Tuesday, April 21, 2015

Grounded ***

Before I discuss the play, let me warn you that the entire run of this solo play starring Public Theater board member Anne Hathaway is practically sold out, even at the extravagant prices her star power has enabled the Public to charge. It’s a win-win situation — extra income for the Public and a chance for Hathaway to display her acting chops. In this timely play by George Brant (seen in New York last year in a downtown production with a different actress and director), she plays The Pilot, first seen as an F-16 pilot in Iraq who loves her job, especially the freedom of being alone in “the blue.” While home on leave, she meets a man who is not intimidated by her job and falls in love. After she gets pregnant, they marry and she tries unsuccessfully to adjust to the life of housewife and mother. She returns to the Air Force, but instead of being reunited with her fighter jet, she is reassigned to the “Chair Force,” serving 12-hour shifts controlling a drone halfway around the world from a chair in an air-conditioned trailer at a base near Las Vegas. At first she likes the new job with its godlike sense of power and its allowing her to return home to her husband and child every night. Gradually her attitude changes. While the carnage she caused with her F-16 never bothered her because she would be miles away before the bombs hit, her drone lingers over the target afterwards and she is forced to see the flying body parts on her screen.
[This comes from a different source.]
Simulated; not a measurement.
{"formula": "Ge", "space_group": "Fd-3m", "property": "point defect", "of": {"defect": "interstitial O"}, "method": {"name": "r²SCAN supercell at one k-point, searched from several starting structures in PBEsol, corrected for its size, and set against HSE06's band edges, with the energies of the states that are stable or nearly so from a larger supercell of 128 atoms", "program": "VASP 6.6.1, with our DFT code for the band edges and the permittivity, and pydefect 0.10.1 for the correction", "known_error": "This sort of defect wasn't checked systematically, but donors' levels deeper than 0.1 eV were 0.4 eV from measured ones on average, and anion vacancies' 0.6 eV; formation energies were 0.5 eV off for Schottky and Frenkel pairs, nearly all in halides, and a like calculation of neutral oxygen vacancies was 0.8 eV off; those tests had no larger supercell. This method failed a later check on impurities in Ge, which was that check's only host with a gap under 1 eV. It missed 7 of 21 measured levels, and we allowed at most a fifth. With each missed one put at a band edge, it was off by 24% of the gap on average, and a guess of mid-gap by 23%. That leaves out 9 more, which it hadn't settled or hadn't been run for."}, "notes": ["Charges from 0 to −2 were calculated, in a supercell of 54 atoms whose images lie 12.0 Å apart. There, at one mean-value k-point, away from Γ, VASP relaxed nine defect structures with PBEsol, and then, with r²SCAN, the best at each charge that the defect held. A relaxation stops, often at its first step in the second functional, once it is predicted to gain under 4 meV more in the first or 8 meV in the second, and that gain is counted. One that runs out of steps may have up to 50 meV left. The size correction (after Kumagai and Oba) uses a static permittivity of 17.5. Across a direct gap of only 0.37 eV that permittivity may be too large, and so the correction too small.", "O₂ is taken as no richer than at 1000 K and 1 bar, and all else is at 0 K.", "Only the nearest neighbours are listed, so longer bonds may be left out."], "caution": "Some of these results are doubtful; see the notes after them.", "structure": {"origin_choice": 2, "cell": {"a": 5.673}, "sites": [["Ge", "8a", 0.125, 0.125, 0.125]], "relaxed_in": "r²SCAN", "starting_structure": "a measured one from the Crystallography Open Database"}, "values": {"host_band_gap_eV": 0.77, "stable_charges": [0], "further_charges_may_be_stable": true, "transition_levels": [], "formation_energy_with_fermi_level_at_valence_band_top_eV": {"0": 1.24}, "formation_energy_with_fermi_level_in_mid_gap_eV": 1.24, "growth_for_these_energies": {"favours_the_defect": "most", "chemical_potentials_from_elements_at_0_K_eV": {"O": -2.73}, "in_equilibrium_with": ["solid GeO₂ from the Materials Project"]}}, "ground_state": {"method": "r²SCAN", "program": "our DFT code", "energy_above_hull_meV_per_atom": 0, "magnetic_order": "none"}, "notes_on_the_results": {"notes": ["Aligned by the mean electrostatic potential, HSE06's valence-band top lies 0.12 eV below r²SCAN's, and its conduction-band bottom 0.24 eV above r²SCAN's, whose gap is 0.41 eV with the supercell's settings. Unless it is said below, a deep level stays put while those edges move, so its depth changes by that edge's shift.", "With r²SCAN, VASP also relaxed the states that are stable or nearly so in a larger supercell, of 128 atoms whose images lie 16.0 Å apart, and corrected them likewise. That changed their energies by +0.19 eV at 0. The results include those changes, while the structures and any other state's energy are the first cell's. Counting from the valence-band top, the first cell alone gave no level in the gap. A still larger cell might move the formation energy by up to as much again, either way.", "The defect is neutral at every Fermi level, with no level in the gap.", "At a charge of 0, it has 2 Ge at 1.80 Å.", "These energies put the crystal 1 meV per atom above its competing phases of other formulas, which is within the functional's error, so it is taken as level with them, which narrows the chemical potentials' range or fixes them. From its element at 0 K, whatever else that would form, it costs 2.73 eV less.", "No run was made at a positive charge, since the search stops where PBEsol shows no level of the defect's own for more holes, so such a state isn't ruled out.", "With the Fermi level at the valence-band top, the formation energy is 3.85 eV at a charge of −2. By these runs that charge is never stable, and in a larger cell the defect may not keep it.", "The remaining notes are on the crystal's structure and ground state.", "In r²SCAN, a gap as narrow as this crystal's is often half the real one, or less."]}, "run_times": {"this_property": ["Our DFT code, r²SCAN single point (2 atoms, 6×6×6 k-mesh): 4 s on 4 vCPUs (Intel Xeon).", "Our DFT code, HSE06 single point with band energies (2 atoms, 7×7×7 k-mesh, bands at 3 k-points): 10 s on 16 vCPUs (AMD EPYC).", "Our DFT code, r²SCAN single point with band energies (2 atoms, 7×7×7 k-mesh, bands at 4 k-points): 5 s on 4 vCPUs (Intel Xeon).", "Our DFT code, r²SCAN DFPT Γ-point phonons, permittivity and Born charges with their ground state (2 atoms, 9×9×9 k-mesh, 9×9×9 k-mesh for the density and further k-points of its own for the field's response): 20 s on 4 vCPUs (Intel Xeon).", "pydefect, finite-size charge corrections, 5 runs: 2 s each on 4 vCPUs, summing to 10 s.", "Its runs, timed or not, include those on the perfect crystal, and any on an element, but not those behind its hull of competing phases."]}}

She also becomes increasingly aware of the ubiquitous surveillance cameras in today’s America. Hathaway gives a controlled, convincing performance that traces a path from elation to despair. The set by Riccardo Hernandez is covered with rippled sand and there’s a pyramid in one corner. We are not in the Middle East though. This is Nevada sand and the pyramid is the Luxor in Las Vegas. The production is greatly enhanced by excellent projections by Peter Nigrini. Director Julie Taymor mostly resists stamping the play with her trademark tricks, although there is a bit that begins and ends the play that seemed pointlessly distracting. The play does not achieve greatness, but it presents a thoughtful look at aspects of our society that merit our attention. Running time: one hour 15 minutes, no intermission.